Group Seeks To Block Grain Elevator In St. John Parish

By Roshaun Higgins

The Advocate

A local group seeking to block a planned grain elevator in St. John the Baptist Parish is for the second time asking a judge to issue a restraining order against the parish for making a rezoning request on the behalf of Greenfield, the company behind the proposal.

A hearing on the request from the activist group the Descendants Project was held Thursday, just days before the parish's Planning Commission is set to hold a meeting at which it might vote on the matter.

Fortieth Judicial District Court Judge Nghana Lewis has yet to issue a ruling on the request for a restraining order.

The Descendants Project argues the parish shouldn't have submitted the request since there are unresolved court filings against the parish regarding the rezoning.

''I think the only honest thing to do is to take this off the agenda,'' said Joy Banner, co-founder of the Descendants Project. ''Let this work itself through the courts, give it time to get situated before you make any decisions on this.''

The zoning for the property, located in Wallace on the parish's rural west bank, was previously changed from residential to heavy industrial in 1990 when Formosa was planning to build a chemical plant there. That project was ultimately abandoned.

The parish president at the time, Lester Millet Jr., was convicted of money laundering, extortion and racketeering in connection with the Formosa deal. Millet was found to have shared in a commission on the property in exchange for his help in getting it rezoned.

Banner and sister Jo Banner, who founded the Descendants Project, filed suit two years ago to have the 1990 zoning change revoked, saying that Millet's corruption conviction nullified the zoning change.

In early August, 40th Judicial District Judge J. Sterling Snowdy ruled that the 1990 rezoning wasn't properly approved, though not because of the parish president's crime. Rather, Snowdy said the zoning change wasn't approved first by the Planning Commission, as required under the parish's charter. Thus the zoning was changed back to residential.

The parish voted in late August to ''affirm'' the zoning change, despite Lewis granting a restraining order sought by the Banners against the parish changing the zoning back. The parish claims that they are obeying the order because the rezoning is going through the commission this time, unlike the change in 1990.

In its October meeting, Planning Commission Chair Georgia Keller said that the issue needed to be carefully examined before approval. She said she had not seen such a dramatic change in zoning - from the least dense residential designation to the highest commercial classification - in her four years on the board.

The Descendants Project also claimed that Parish President Jaclyn Hotard could be defying a state ethics rule saying that officials cannot participate in government decisions that would financially benefit close relatives. Hotard's mother owns a property adjacent to Greenfield's, which the Descendants claim would go up in value if Greenfield moves forward with the grain terminal.

Lewis did not address this claim, saying it wasn't within the scope of the matter before her. Hotard said her participation was simply that of a functionary and therefore didn't apply: She said the Parish Council approved the zoning, and she merely signed the ordinance as part of her duties as the parish's chief executive.

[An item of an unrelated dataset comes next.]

0.1336], ["Si", 0.875, 0.875, 0.1336], ["Si", 0.0004, 0.0002, 0.0852], ["Si", 0.2494, 0.25, 0.0875], ["Si", 0.0027, 0.4961, 0.0903], ["Si", 0.2434, 0.7581, 0.0898], ["Si", 0.4997, 0.0005, 0.0902], ["Si", 0.7512, 0.2507, 0.0867], ["Si", 0.5013, 0.4995, 0.0883], ["Si", 0.7523, 0.7478, 0.0878], ["Si", 0.1276, 0.3807, 0.0428], ["Si", 0.3719, 0.1177, 0.0444], ["Si", 0.1252, 0.8742, 0.0384], ["Si", 0.3747, 0.6358, 0.0492], ["Si", 0.6225, 0.3749, 0.0406], ["Si", 0.8814, 0.1317, 0.0392], ["Si", 0.6257, 0.8781, 0.0455], ["Si", 0.88, 0.6157, 0.0448], ["Si", 0.9975, 0.2748, 0.9933], ["Si", 0.2816, 0.9739, 0.9943], ["Si", 0.0118, 0.7229, 0.9977], ["Si", 0.2364, 0.5364, 0.0037], ["Si", 0.5033, 0.2286, 0.9983], ["Si", 0.7195, 0.0303, 0.0019], ["Si", 0.4862, 0.7647, 0.0022], ["Si", 0.7783, 0.4752, 0.9972], ["O", 0.8707, 0.3801, 0.462], ["O", 0.543, 0.7798, 0.8732], ["Sm", 0.6896, 0.97, 0.5198], ["Sm", 0.7453, 0.307, 0.6553], ["O", 0.4019, 0.482, 0.7927], ["O", 0.3044, 0.3727, 0.6309], ["O", 0.7762, 0.7246, 0.6107], ["O", 0.4082, 0.6606, 0.5862], ["Sm", 0.2221, 0.8046, 0.8215], ["O", 0.7841, 0.1506, 0.9113], ["O", 0.9023, 0.3535, 0.8427], ["O", 0.0681, 0.6981, 0.5765], ["B", 0.7605, 0.0321, 0.9129], ["O", 0.2316, 0.1467, 0.8376], ["Sm", 0.2362, 0.1907, 0.7527], ["O", 0.0602, 0.5307, 0.4828], ["O", 0.2871, 0.3934, 0.7085], ["O", 0.1278, 0.6285, 0.9796], ["Sm", 0.5128, 0.6995, 0.5287], ["O", 0.5768, 0.6599, 0.7423], ["O", 0.9331, 0.7517, 0.7688], ["O", 0.1111, 0.0207, 0.7285], ["O", 0.3771, 0.8706, 0.4601], ["O", 0.8367, 0.9718, 0.5657], ["O", 0.7998, 0.5883, 0.7932], ["Sm", 0.0517, 0.4252, 0.7081], ["O", 0.4416, 0.5892, 0.8831], ["Sm", 0.7211, 0.8164, 0.7322], ["O", 0.0271, 0.5721, 0.8816], ["O", 0.8718, 0.8958, 0.6815], ["O", 0.5854, 0.843, 0.6721], ["B", 0.7719, 0.5465, 0.6925], ["O", 0.2055, 0.8257, 0.7445], ["O", 0.6147, 0.1308, 0.9878], ["O", 0.3012, 0.6709, 0.4941], ["O", 0.0965, 0.5907, 0.6741], ["O", 0.7244, 0.104, 0.6674], ["O", 0.7275, 0.5178, 0.9484], ["Sm", 0.5636, 0.6717, 0.6329], ["Sm", 0.2249, 0.5806, 0.9029], ["O", 0.8096, 0.2028, 0.7459], ["B", 0.2102, 0.9422, 0.7268], ["O", 0.6781, 0.7731, 0.4892], ["O", 0.0894, 0.4801, 0.5761], ["B", 0.7683, 0.1137, 0.7746], ["O", 0.2227, 0.3911, 0.8809], ["Sm", 0.4238, 0.7888, 0.7256], ["O", 0.3208, 0.9871, 0.7096], ["Sm", 0.2379, 0.6584, 0.628], ["O", 0.6238, 0.4151, 0.7758], ["B", 0.2978, 0.3178, 0.5887], ["Sm", 0.8031, 0.3444, 0.9017], ["O", 0.5576, 0.6906, 0.9635], ["Sm", 0.5206, 0.4762, 0.9346], ["O", 0.4326, 0.207, 0.7599], ["B", 0.9091, 0.628, 0.7769], ["O", 0.4891, 0.0474, 0.4949], ["O", 0.0709, 0.2461, 0.9491], ["Sm", 0.925, 0.0841, 0.6964], ["Sm", 0.2264, 0.4887, 0.5172], ["O", 0.1983, 0.2521, 0.4882], ["O", 0.6682, 0.5758, 0.5698], ["Sm", 0.0326, 0.9078, 0.5729], ["O", 0.6622, 0.5165, 0.6708], ["Sm", 0.5221, 0.2911, 0.8189], ["Sm", 0.8178, 0.3856, 0.7788], ["Sm", 0.252, 0.2171, 0.9142], ["O", 0.7146, 0.2204, 0.4962], ["B", 0.4362, 0.7184, 0.8816], ["O", 0.5935, 0.8652, 0.5673], ["O", 0.6737, 0.1367, 0.8035], ["Sm", 0.0196, 0.7613, 0.6978], ["B", 0.2716, 0.3249, 0.6715], ["O", 0.4423, 0.1295, 0.6392], ["B", 0.5107, 0.2354, 0.637], ["O", 0.574, 0.2817, 0.6019], ["O", 0.9568, 0.2773, 0.666], ["O", 0.8683, 0.8889, 0.4655], ["O", 0.2502, 0.044, 0.9501], ["O", 0.8216, 0.3135, 0.5881], ["Sm", 0.6028, 0.6213, 0.8106], ["O", 0.2281, 0.2112, 0.5831], ["O", 0.0878, 0.3117, 0.767], ["Sm", 0.7289, 0.924, 0.6257], ["O", 0.8355, 0.4427, 0.7066], ["O", 0.3848, 0.8651, 0.9842], ["Sm", 0.5632, 0.9556, 0.8261], ["O", 0.2095, 0.217, 0.677], ["O", 0.6922, 0.8066, 0.8056], ["O", 0.347, 0.966, 0.8172], ["O", 0.879, 0.3688, 0.9787], ["O", 0.3191, 0.7653, 0.8844], ["O", 0.9965, 0.5378, 0.7696], ["Sm", 0.274, 0.0865, 0.5216], ["B", 0.0137, 0.5844, 0.5737], ["Sm", 0.5244, 0.0926, 0.7087], ["O", 0.222, 0.5897, 0.8225], ["O", 0.9164, 0.7602, 0.9601], ["O", 0.4004, 0.6364, 0.6782], ["O", 0.7488, 0.9654, 0.9535], ["B", 0.7811, 0.629, 0.583], ["O", 0.848, 0.7022, 0.8739], ["B", 0.3376, 0.0793, 0.8377], ["O", 0.3575, 0.3961, 0.456], ["Sm", 0.6694, 0.3704, 0.5475], ["O", 0.8871, 0.5697, 0.569], ["O", 0.0691, 0.0004, 0.4999], ["Sm", 0.239, 0.0385, 0.6368], ["Sm", 0.8675, 0.8682, 0.8267], ["O", 0.3505, 0.3751, 0.5552], ["O", 0.5383, 0.2908, 0.6782], ["O", 0.8273, 0.0012, 0.7705], ["O", 0.82, 0.6585, 0.6982], ["Sm", 0.4875, 0.4685, 0.72], ["O", 0.6167, 0.386, 0.878], ["O", 0.7451, 0.9499, 0.8789], ["Sm", 0.0116, 0.2598, 0.5995], ["O", 0.2296, 0.9621, 0.5701], ["O", 0.0431, 0.7816, 0.8565], ["B", 0.9735, 0.6817, 0.8726], ["O", 0.3879, 0.7005, 0.795], ["Sm", 0.734, 0.7617, 0.9283], ["B", 0.3365, 0.5838, 0.8034], ["O", 0.4429, 0.1252, 0.8576], ["O", 0.1633, 0.838, 0.6502], ["O", 0.4417, 0.2823, 0.9535], ["O", 0.32, 0.5028, 0.9611], ["O", 0.544, 0.5124, 0.493], ["O", 0.0343, 0.0655, 0.6221], ["Sm", 0.0884, 0.4203, 0.8284], ["O", 0.5511, 0.9369, 0.7532]]}, "structure_after_r2scan": {"lattice_angstrom": [[10.88, 0.0, 0.0], [0.0, 10.88, 0.0], [0.0, 0.0, 30.532]], "sites_fractional": [["Si", 0.9946, 0.9696, 0.4494], ["Si", 0.2535, 0.288, 0.4412], ["Si", 0.9775, 0.4716, 0.4469], ["Si", 0.2779, 0.7535, 0.441], ["Si", 0.4749, 0.9835, 0.4407], ["Si", 0.7721, 0.2622, 0.4457], ["Si", 0.4844, 0.4818, 0.4432], ["Si", 0.758, 0.7853, 0.4458], ["Si", 0.1137, 0.3825, 0.3958], ["Si", 0.3646, 0.1311, 0.4012], ["Si", 0.1221, 0.8601, 0.4019], ["Si", 0.3865, 0.6228, 0.3962], ["Si", 0.6272, 0.3677, 0.4015], ["Si", 0.889, 0.1218, 0.4047], ["Si", 0.6277, 0.8862, 0.3973], ["Si", 0.8673, 0.6251, 0.4074], ["Si", 0.9993, 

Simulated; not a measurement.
{"material": "amorphous SiO₂/largely crystalline HfO₂ with an oxide layer of 75% Ce and 25% Tc", "family": "dipole layers between amorphous silica and largely crystalline hafnia", "design": {"dopant": "Ce", "codopant": "Tc", "share": 25}, "added_cations_1e14_per_cm2": {"Ce": 5.44, "Tc": 1.81}, "method": "Learned potentials made this structure. NEP89 quenched the two films, and PET-MAD relaxed them, and then, with every mass set to 25 u, melted the middle of the stack at 5000 K, held it at 3200 K for 4.5 ps, cooled it to 1400 K in 9 ps and then to 100 K, and relaxed it. r²SCAN at 500 eV (PAW, Γ point, dipole correction) then relaxed it for up to 12 steps, towards 0.12 eV/Å. Atoms tagged 0 stayed where the potentials put them, and those tagged 2 moved as one body. The undoped stacks' and crystalline oxides' values were calculated beforehand in the DFT code, with the same PAW files. A threshold shift is the vacuum step of a blank, which is the same stack with a layer of HfO₂, less this stack's. In trials with Tc alone, no chain of bonds joined the silica to the hafnia in 8 of 11 cells. The shift of such a cell is that of two separate faces with the oxide between them, and not of a bonded gate stack.", "check_against_measurements": "This method missed its check: for six elements, differences between mean shifts were 0.32 V off, where 0.25 was allowed and predicting no change gives 0.44. That supports a large change's direction, and not its size. The other quantities are unchecked. No measured shift was compared for Ce. No measured shift was compared for Tc.", "limits": "There is no silicon channel, gate metal or fixed charge, and the layer was put at the interface by hand. The potentials have no explicit long-range electrostatics. PET-MAD's energies favour large dipoles more than r²SCAN's do, so it probably exaggerates differences between layers. The slab's free faces can set its gap. The melt's height is fixed by an assumed volume for each oxide, which the added thickness mostly repeats.", "note": "This is one small glass. Its step scatters from glass to glass by 0.6 to 1.2 V, depending on the layer, so only the mean of many is a prediction. A state's shares are as the DFT code divides it among the atoms, and another division would give other shares.", "zero_of_the_shifts": "The blank only adds HfO₂ to HfO₂, which should shift nothing, yet its vacuum step lies 0.26 ± 0.05 V from that of the stack with no layer, for an unknown cause. So the zero of these shifts is unsure by about that much, and those from the blank were mostly more negative than the measured ones.", "threshold_shift_of_all_cells_V": {"mean": -0.52, "standard_error": 0.061, "cells": 114, "mean_from_the_stack_with_no_layer": -0.253}, "r2SCAN": {"vacuum_step_hafnia_less_silica_eV": -1.238, "slab_gap_eV": 1.517, "highest_filled_state_shares": {"O": 0.95, "Si": 0.0, "Hf": 0.04, "Tc": 0.0, "Ce": 0.01}, "lowest_empty_state_shares": {"O": 0.04, "Si": 0.0, "Hf": 0.0, "Tc": 0.0, "Ce": 0.96}, "threshold_shift_V": -0.354, "largest_force_left_eV_per_angstrom": 0.321, "dopants": {"Ce": {"effective_coordination_number": 4.97, "oxygen_bond_angstrom": 2.206, "share_of_its_oxygens_on_Si": 0.39, "share_of_its_oxygens_on_Hf": 0.71}, "Tc": {"effective_coordination_number": 4.21, "oxygen_bond_angstrom": 1.752, "share_of_its_oxygens_on_Si": 0.0, "share_of_its_oxygens_on_Hf": 0.56}}, "Si_O_Si_bridges": 40, "oxygens_on_one_Si": 16, "O_O_bonds": 0}, "structure_from_the_learned_potentials": {"cell_angstrom": [10.5, 10.5, 30.0], "elements": "O O O Si O Si O Si O O O Si Si O Si O Si O O Si O O O Si Si O O O Si Si O Si O Si O Si O Si O Si O O Si O Si O O O O Si O O O O O O O O O O Si O Si O Si O O O O O Si O O O O O Hf O Hf Hf Hf Hf O O O O Hf O O Hf O O Hf O O Hf O O Hf O O O Hf O O O O Hf O Hf Hf O O O Hf O Hf O Hf O Hf O O Hf O O O O O O O O O O Hf Hf O Hf O Hf O O Hf O O O O O O Tc O O O O O Tc O O Ce O Ce O Ce Ce O Ce O Ce O O O", "tags": "000101100101110000010110110111000110101010011011010010101100001101010001111121112211212122222212221121112121221222111212111222212112112122122112111111111111111111111111111", "positions_angstrom": [[5.747, 2.725, 7.508], [1.735, 3.892, 5.539], [0.318, 4.396, 7.686], [6.018, 3.408, 8.977], [6.294, 5.914, 7.368], [4.846, 2.137, 11.438], [1.47, 4.151, 10.203], [0.259, 4.372, 6.058], [9.318, 0.576, 5.278], [1.005, 1.495, 11.769], [5.131, 6.697, 5.272], [0.274, 7.981, 11.414], [0.57, 4.98, 9.164], [8.288, 9.396, 13.875], [8.843, 1.992, 5.938], [10.344, 5.91, 5.655], [7.461, 5.685, 8.47], [9.013, 8.357, 5.918], [1.593, 8.544, 7.642], [5.373, 9.786, 11.419], [6.5, 4.325, 5.317], [5.458, 9.064, 9.919], [9.823, 0.781, 9.901], [5.953, 2.95, 5.919], [1.56, 7.858, 9.061], [4.762, 8.692, 12.43], [3.918, 0.04, 8.504], [9.748, 5.388, 9.968], [8.63, 6.05, 10.923], [4.224, 8.966, 8.878], [9.634, 3.344, 5.448], [9.035, 6.769, 6.12], [1.346, 0.962, 8.31], [1.766, 8.438, 15.444], [9.3, 7.272, 11.789], [6.416, 5.857, 5.739], [0.207, 8.26, 9.785], [2.049, 9.017, 6.159], [4.398, 0.575, 11.319], [10.226, 0.905, 8.341], [7.418, 6.463, 9.907], [4.352, 7.884, 7.611], [3.193, 3.701, 6.267], [1.614, 6.241, 8.858], [7.723, 5.32, 13.49], [0.735, 9.336, 5.302], [3.003, 8.251, 9.74], [4.963, 4.61, 9.32], [9.304, 1.963, 7.507], [7.821, 0.241, 13.164], [8.743, 6.346, 7.692], [9.842, 10.011, 7.614], [9.258, 4.116, 16.826], [4.4, 3.028, 5.354], [6.782, 10.338, 11.967], [3.531, 5.275, 6.748], [5.938, 2.379, 10.216], [3.54, 3.066, 11.179], [7.236, 1.981, 5.603], [2.794, 10.474, 6.267], [9.833, 9.723, 6.014], [7.792, 6.409, 5.164], [10.257, 0.525, 11.46], [7.302, 1.207, 14.354], [3.943, 6.858, 6.375], [9.028, 0.994, 12.391], [7.516, 4.09, 8.787], [8.089, 4.927, 11.963], [2.828, 7.73, 5.561], [3.059, 2.506, 7.39], [2.815, 0.906, 7.619], [1.49, 6.999, 11.687], [2.42, 2.479, 14.236], [9.084, 5.328, 21.045], [0.402, 2.697, 19.182], [0.029, 7.888, 19.068], [0.418, 5.556, 24.405], [1.059, 5.168, 15.499], [8.906, 7.704, 14.549], [0.571, 1.439, 20.733], [2.17, 8.22, 23.301], [7.417, 5.557, 24.405], [5.137, 6.482, 15.656], [3.814, 5.431, 12.441], [7.419, 6.809, 22.822], [5.66, 2.772, 21.211], [9.168, 8.22, 23.304], [9.027, 9.677, 17.626], [7.416, 4.085, 23.018], [5.665, 2.969, 23.307], [0.417, 9.335, 23.018], [9.166, 4.409, 24.833], [7.419, 0.304, 24.411], [7.416, 1.558, 22.83], [5.576, 5.457, 20.615], [0.418, 0.303, 24.412], [5.672, 9.657, 24.833], [2.168, 4.407, 24.835], [9.176, 3.935, 19.552], [0.077, 10.255, 19.754], [7.42, 9.338, 23.014], [2.372, 0.312, 20.656], [3.624, 6.657, 17.089], [2.451, 0.406, 17.758], [5.663, 1.601, 24.784], [2.913, 7.368, 14.972], [2.166, 6.849, 24.773], [0.36, 6.599, 20.71], [5.668, 6.852, 24.775], [3.916, 5.556, 24.403], [2.019, 4.056, 19.269], [3.914, 4.083, 23.015], [9.166, 9.655, 24.836], [9.169, 1.599, 24.784], [5.95, 2.501, 14.812], [0.284, 5.208, 19.192], [7.365, 6.567, 20.69], [2.165, 1.597, 24.786], [2.638, 1.167, 15.905], [5.665, 4.411, 24.829], [3.947, 1.549, 20.712], [9.202, 7.89, 21.194], [2.42, 5.484, 20.588], [2.166, 2.966, 23.31], [0.417, 6.808, 22.82], [3.918, 6.809, 22.82], [2.17, 9.654, 24.831], [7.681, 5.215, 18.922], [9.17, 6.85, 24.777], [10.19, 3.194, 14.164], [2.096, 7.951, 21.108], [0.417, 1.556, 22.828], [7.527, 2.6, 19.198], [2.109, 2.808, 21.178], [9.166, 2.968, 23.309], [4.029, 6.834, 20.705], [3.915, 1.557, 22.828], [5.67, 8.22, 23.301], [9.205, 2.501, 21.156], [3.92, 0.304, 24.411], [3.922, 9.336, 23.017], [8.186, 10.214, 20.197], [7.148, 1.379, 20.714], [0.418, 4.083, 23.018], [2.799, 5.006, 17.676], [0.286, 8.084, 14.951], [6.214, 3.6, 16.722], [0.174, 9.517, 11.941], [5.472, 0.413, 20.239], [0.074, 3.828, 15.711], [7.768, 7.869, 19.1], [5.356, 5.887, 17.99], [9.026, 5.61, 14.423], [7.024, 6.805, 13.531], [2.159, 9.964, 15.071], [9.083, 9.064, 19.173], [4.519, 1.498, 15.741], [8.028, 7.451, 16.271], [1.765, 3.215, 12.549], [2.004, 8.133, 17.049], [5.675, 3.954, 18.912], [3.752, 2.832, 19.152], [4.669, 7.013, 13.647], [7.078, 5.625, 16.515], [3.734, 7.708, 18.894], [3.374, 5.408, 10.469], [5.735, 7.9, 21.209], [2.079, 9.306, 19.025], [5.348, 2.474, 12.922], [1.062, 2.62, 16.493], [6.771, 4.343, 14.322]]}, "structure_after_r2SCAN": {"cell_angstrom": [10.5, 10.5, 30.0], "elements": "O O O Si O Si O Si O O O Si Si O Si O Si O O Si O O O Si Si O O O Si Si O Si O Si O Si O Si O Si O O Si O Si O O O O Si O O O O O O O O O O Si O Si O Si O O O O O Si O O O O O Hf O Hf Hf Hf Hf O O O O Hf O O Hf O O Hf O O Hf O O Hf O O O Hf O O O O Hf O Hf Hf O O O Hf O Hf O Hf O Hf O O Hf O O O O O O O O O O Hf Hf O Hf O Hf O O Hf O O O O O O Tc O O O O O Tc O O Ce O Ce O Ce Ce O Ce O Ce O O O", "tags": "000101100101110000010110110111000110101010011011010010101100001101010001111121112211212122222212221121112121221222111212111222212112112122122112111111111111111111111111111", "positions_angstrom": [[5.747, 2.725, 7.508], [1.735, 3.892, 5.539], [0.318, 4.396, 7.686], [5.997, 3.435, 8.969], [6.294, 5.914, 7.368], [4.917, 2.158, 11.493], [1.574, 4.084, 10.199], [0.259, 4.372, 6.058], [9.318, 0.576, 5.278], [1.053, 1.328, 11.598], [5.131, 6.697, 5.272], [0.369, 7.817, 11.408], [0.661, 4.913, 9.167], [8.442, 9.169, 13.851], [8.843, 1.992, 5.938], [10.344, 5.91, 5.655], [7.461, 5.685, 8.47], [9.013, 8.357, 5.918], [1.593, 8.544, 7.642], [5.366, 9.772, 11.422], [6.5, 4.325, 5.317], [5.457, 9.062, 9.92], [9.792, 0.674, 9.88], [5.953, 2.95, 5.919], [1.602, 7.79, 9.021], [4.662, 8.727, 12.418], [3.918, 0.04, 8.504], [9.824, 5.282, 9.975], [8.689, 5.913, 10.925], [4.226, 8.968, 8.873], [9.634, 3.344, 5.448], [9.035, 6.769, 6.12], [1.346, 0.962, 8.31], [2.005, 7.918, 15.319], [9.43, 7.075, 11.849], [6.416, 5.857, 5.739], [0.242, 8.085, 9.789], [2.049, 9.017, 6.159], [4.452, 0.606, 11.312], [10.226, 0.905, 8.341], [7.497, 6.434, 9.932], [4.352, 7.884, 7.611], [3.193, 3.701, 6.267], [1.697, 6.177, 8.839], [7.731, 5.144, 13.452], [0.735, 9.336, 5.302], [3.007, 8.244, 9.728], [4.936, 4.623, 9.316], [9.304, 1.963, 7.507], [7.914, 0.017, 13.178], [8.743, 6.346, 7.692], [9.842, 10.011, 7.614], [9.57, 3.785, 16.853], [4.4, 3.028, 5.354], [6.812, 10.159, 12.022], [3.531, 5.275, 6.748], [5.926, 2.42, 10.22], [3.614, 3.151, 11.435], [7.236, 1.981, 5.603], [2.794, 10.474, 6.267], [9.833, 9.723, 6.014], [7.792, 6.409, 5.164], [10.288, 0.348, 11.4], [7.422, 0.962, 14.39], [3.943, 6.858, 6.375], [9.089, 0.789, 12.371], [7.516, 4.09, 8.787], [8.094, 4.768, 11.914], [2.828, 7.73, 5.561], [3.059, 2.506, 7.39], [2.815, 0.906, 7.619], [1.605, 6.842, 11.672], [2.356, 1.891, 14.052], [9.212, 4.929, 20.97], [0.567, 2.313, 19.105], [0.178, 7.499, 18.984], [0.564, 5.143, 24.331], [1.265, 4.484, 15.077], [9.121, 7.44, 14.412], [0.726, 1.052, 20.657], [2.315, 7.807, 23.226], [7.563, 5.144, 24.331], [5.464, 6.762, 15.813], [4.404, 5.682, 12.337], [7.565, 6.396, 22.747], [5.821, 2.384, 21.134], [9.313, 7.807, 23.229], [9.192, 9.345, 17.625], [7.562, 3.672, 22.943], [5.811, 2.556, 23.233], [0.563, 8.922, 22.943], [9.312, 3.996, 24.758], [7.565, -0.109, 24.337], [7.561, 1.145, 22.755], [5.708, 5.078, 20.445], [0.564, -0.11, 24.337], [5.818, 9.244, 24.758], [2.314, 3.994, 24.76], [9.342, 3.553, 19.476], [0.212, 9.846, 19.743], [7.566, 8.925, 22.94], [2.544, -0.066, 20.49], [3.786, 6.287, 17.033], [2.614, -0.05, 17.564], [5.808, 1.188, 24.709], [3.068, 6.725, 14.936], [2.312, 6.436, 24.698], [0.509, 6.227, 20.638], [5.813, 6.439, 24.701], [4.062, 5.143, 24.329], [2.183, 3.68, 19.184], [4.06, 3.67, 22.941], [9.311, 9.242, 24.761], [9.315, 1.186, 24.709], [6.127, 2.318, 14.839], [0.443, 4.834, 19.157], [7.493, 6.16, 20.61], [2.311, 1.184, 24.712], [2.822, 0.673, 15.719], [5.811, 3.998, 24.755], [4.106, 1.179, 20.631], [9.338, 7.501, 21.098], [2.599, 5.085, 20.511], [2.311, 2.553, 23.236], [0.563, 6.395, 22.746], [4.064, 6.396, 22.745], [2.316, 9.241, 24.756], [7.837, 4.838, 18.822], [9.316, 6.437, 24.703], [10.041, 2.584, 14.262], [2.232, 7.56, 21.021], [0.563, 1.143, 22.754], [7.716, 2.2, 19.12], [2.266, 2.411, 21.108], [9.311, 2.555, 23.234], [4.173, 6.431, 20.635], [4.06, 1.144, 22.754], [5.816, 7.807, 23.226], [9.364, 2.095, 21.076], [4.066, -0.109, 24.336], [4.068, 8.923, 22.942], [8.291, 9.791, 20.161], [7.309, 0.997, 20.644], [0.563, 3.67, 22.944], [2.888, 4.624, 17.562], [0.547, 7.73, 14.693], [6.588, 3.249, 16.66], [0.266, 9.362, 11.9], [5.636, 0.089, 20.067], [0.234, 3.265, 15.664], [7.894, 7.447, 18.986], [5.48, 5.368, 17.799], [9.08, 5.326, 14.342], [7.19, 6.698, 13.469], [2.643, 9.362, 14.928], [9.202, 8.656, 19.14], [4.618, 1.331, 15.663], [8.393, 7.197, 16.196], [1.697, 2.98, 12.554], [2.109, 7.684, 16.941], [5.87, 3.474, 18.761], [3.904, 2.459, 19.072], [4.97, 7.17, 13.782], [7.302, 5.468, 16.534], [3.873, 7.299, 18.814], [3.425, 5.467, 10.614], [5.888, 7.501, 21.128], [2.187, 8.906, 18.914], [5.552, 2.356, 12.937], [1.225, 2.043, 16.421], [6.696, 4.29, 14.318]]}, "run_times": ["melt and quench of 2 cells with the learned potential PET-MAD, 64 runs (171 atoms): 2,659 to 7,281 s each on 4 vCPUs (AMD EPYC, Intel Xeon).", "r²SCAN relaxation, 127 runs (171 atoms): 703 to 15,956 s each on 16 vCPUs (AMD EPYC, Intel Xeon).", "HSE06 single point, 4 runs (171 atoms): 905 to 3,491 s each on 16 vCPUs (AMD EPYC, Intel Xeon).", "r²SCAN relaxation, with no result as it passed its time limit: 21,604 s on 16 vCPUs (AMD EPYC)."]}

The Descendants also claimed the parish had numerous omissions and errors in its rezoning application, including studies to the impacts of surrounding neighborhoods. The zoning map submitted was identical to the 1990 map, though the plots listed in the rezoning request were not all the same. For example, some residents' homes would be within the industrial zoning on the map, though their properties were not among the plots listed.

''We heard from two members of two families who have land like that: The Dumas family and the Jack family,'' said William Most, an attorney representing the Descendants Project. ''There's at the very least, serious uncertainty about whether these people's land is going to be rezoned as industrial without them being told that by the parish.''

The parish's attorneys did not respond to requests for comment.

The Planning Commission is scheduled to meet at 5:30 p.m. Monday at 1811 W. Airline Highway.